Researchers at a UK university plan to develop a piezoelectric motor suitable for low-cost mass production by the end of the year.

Cranfield University hopes to commercialise the motor as a smaller, cheaper alternative to conventional electromagnetic motors used in a many everyday devices such as camera zoom lenses and toys.

Piezoelectric motors are based on the deformation that occurs when piezoelectric materials are subjected to an electric field, producing high-speed ultrasonic vibrations. Controlling this effect allows motors to be created with fewer parts than are needed for electromagnetic systems. Piezoelectric devices could offer a host of benefits over existing electromagnetic and electrostatic technologies, according to Cranfield.
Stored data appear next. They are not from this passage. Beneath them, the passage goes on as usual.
| Compound | Symmetry | Functional | Result |
|---|---|---|---|
| Zr2SnS6 | C2/m | r²SCAN+rVV10 | mean electron mass 0.62 electron masses |
| PWO | Cmcm | MS-B86bl | hole mass (harmonic mean over directions) 0.898 m_e; energy relative to the I41/a structure 82.05 meV/atom |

Compound, Symmetry, Theory, Total magnetic moment per atom [μB/atom]
Cu2TlO2, "Imma, no. 74", r2SCAN+U, 0.00
NpGa3, Pm-3m, r2SCAN, 0.00
ReHgTl2Cl8, "P-1, no. 2", r2SCAN+rVV10, 0.00
Ni8FeGe2, "Immm, no. 71", r2SCAN, 0.00
ZnRbCsF5, "Pmmm, no. 47", r2SCAN, 0.00
EuRbS2, "R-3m, no. 166", r2SCAN+rVV10, 1.50
Sc4CS, "Imma, no. 74", r2SCAN, 0.00
Ti2PuBa3O9, "P-3m1, no. 164", r2SCAN+U, 0.00
AlRuCoGe, "F-43m, no. 216", r2SCAN, 0.00
Nb3MnO6, "C2/m, no. 12", r2SCAN+U, 0.00
La6SbS4, Cmcm, r2SCAN+rVV10, 0.00
YAm5N6, C2/m, r2SCAN, 2.50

Calculated properties

Rb31RaAcTi7O32 (P1) by r2SCANh → calculated band gap 3.05 eV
DFT results

SnSSe [C2/m], sheet, 2-layer slab by HSE06@PBE → ionization potential (IP) 6.55 eV
In2O3 [C2/c], (001) face, thickness t = 5.3 Å by HSE06@PBE → ionization potential (IP) 8.08 eV; vs measured: In2O3 (Ia-3): ionisation energy 8.15 eV
GaB2N3 [Imm2], (100) face, thickness t = 8.2 Å by HSE06@PBE → ionization potential (IP) 6.72 eV
PbI2 [P63mc], sheet, 1 layer by PBE+D3(BJ) → ionization potential (IP) 6.33 eV
alpha-Ga2O3 [R-3c], (0001) face, thickness t = 9.0 Å by optB86b-vdW → ionization potential (IP) 7.14 eV
LaSO [Cmce], (110) face, thickness t = 10.9 Å by DFT-PBE → ionization potential (IP) 3.70 eV
NiAs-type MgTe, (10-10) face, thickness t = 7.2 Å by DFT-HSE06 → ionization potential (IP) 6.11 eV
1T-HfS2, sheet, 2-layer slab by PBE+D3(BJ) → ionization potential (IP) 6.31 eV
In4Te2SeS [Cm], sheet, 1L by DFT-r2SCAN (remark: doubtful) → ionization potential (IP) 5.51 eV
MgSiO3, (001) film, approximately 7 Å thick, with Se on the outermost O sites by WC → ionization potential (IP) 4.93 eV
CdHgSTe [R3m], (11-20) face, thickness t = 4.4 Å by DFT-PBEsol → ionization potential (IP) 5.45 eV
GeSiO4 [P2/c], (001) face, thickness t = 7.0 Å by HSE06@PBE → ionization potential (IP) 8.53 eV
SnGeO4 [I-4m2], (100) face, thickness t = 3.9 Å by AM05 → ionization potential (IP) 7.37 eV
GaPO4 [I-4], (100) face, thickness t = 4.9 Å by DFT-PBEsol → ionization potential (IP) 8.23 eV
C [Fd-3m], (111) face, 12.4 Å layer with hydrogen surface passivation by DFT-PBEsol → ionization potential (IP) 3.32 eV
ZrSiO4 [F-43m], (110) face, thickness t = 5.8 Å by DFT-PBE → ionization potential (IP) 5.29 eV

Calculated properties

* Ba4In2AlGaO10 (space group Imm2): r2SCAN meta-GGA (remark: doubtful) reciprocal of the direction-averaged inverse hole effective mass 0.715 m_e, energy relative to the composition-weighted average of Ba<sub>2</sub>InGaO<sub>5</sub> and Ba<sub>2</sub>InAlO<sub>5</sub> in their Ima2 forms -0.414 meV atom⁻¹
* SrCa<sub>2</sub>SSe<sub>2</sub> (space group Immm): HSE06 hybrid DFT calculated E<sub>g</sub>^dir 3.661 eV, reciprocal of the direction-averaged inverse hole effective mass 0.473 m_e, G<sub>H</sub> 34.15 GPa, E<sub>Hill</sub> 83.68 GPa, Poisson's ratio ν<sub>H</sub> in the Hill approximation 0.225, polycrystalline longitudinal sound velocity 5.090 km/s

Computed values

Formula	Space group	Case	Method	Heat of solution of Sn on Hf's site [eV]	Heat of solution of Sn on Hf's site at saturation [eV]	Change of volume by one atom of Sn on Hf's site [Å³]
Hf2NbC2	C2/c, #15	dilute Sn impurity	GGA-PBEsol	3.66	4.73	0.5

Calculated properties

Formula  Space group  System  Method  Remark  Result
AgCu₉  Pmmm, No. 47  (110)-oriented surface, film thickness 8.3 Å  r2SCAN+rVV10  -  calculated bandgap energy 0.0 eV
VMo  Fd-3m  neutral Mo vacancy, 32-atom cell  DFT-PBEsol  -  DOS near EF (about ±0.4 eV) 0.977 states/eV per atom
ScZrCoSi2  C2/m  -  DFT (LDA)  -  calculated bandgap energy 0.0 eV
Ba3SrSe3Te  Pmmm  -  DFT-HSE06  doubtful: it includes the strain energy of another functional's geometry  E_mix (ref. Ba₄Se₃Te and Sr₄Se₃Te, both Pmmm) 12.56 meV/atom
Ru3Pt4NiAl4  Cm  -  DFT-r2SCAN  -  cell length a 6.798 Å; b lattice parameter 3.920 Å; c lattice constant 15.20 Å
Mg₄Zn₁₁FeSe₈Te₈  P3m1, No. 156  -  DFT-PBEsol  -  largest local spin magnetic moment μ_spin 3.138 μ_B
dimanganese boride  I4/mcm, No. 140  (100)-oriented surface, film thickness 10.0 Å  DFT-PBEsol  doubtful  DOS near EF (about ±0.2 eV) 0.837 states/eV per atom; degree of spin polarisation around EF -14.28 %; largest local spin magnetic moment μ_spin 2.673 μ_B
Hg₃STe₂  Imm2, No. 44  (010)-oriented surface, film thickness 20.1 Å  PET-MAD-S 1.6 (machine-learned potential)  -  surface energy 0.2 J/m2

The motors need no gears, have low power consumption and hold their position by friction locking when power is off. Rotation can be reversed simply by reversing the electric field, while they also offer good stop/start response and a greater torque-to-weight ratio. While Japan has forged ahead with the development of the technology, Cranfield claimed the UK, and Europe in general, have lagged behind.

The university has been working on new designs for piezoelectric motors for several years, and now plans to develop a working prototype capable of commercial production by the end of the year based on work patented during earlier research.

Professor Roger Whatmore of Cranfield’s School of Industrial & Manufacturing Science, said that the motor had been tested for use in mechanical devices in a range of sizes down to nanoscale.

‘We’ve now got to engineer it into a demonstrator and see if we can lay the foundations for building a business.’

Whatmore said the motor could be used in many mass-market consumer electronics applications, ranging from toys and cameras to the vibrating mechanism in mobile phones. ‘There are many devices in which you need small, low-cost motors,’ he said.

Whatmore said he hoped the motor could be manufactured at a cost ‘in the tens of pence’.

The prototype project is backed by a six-month grant from the EPSRC. Cranfield is also engaged in other research relating to piezoelectric technology, including the development of lightweight motors for micro-aircraft.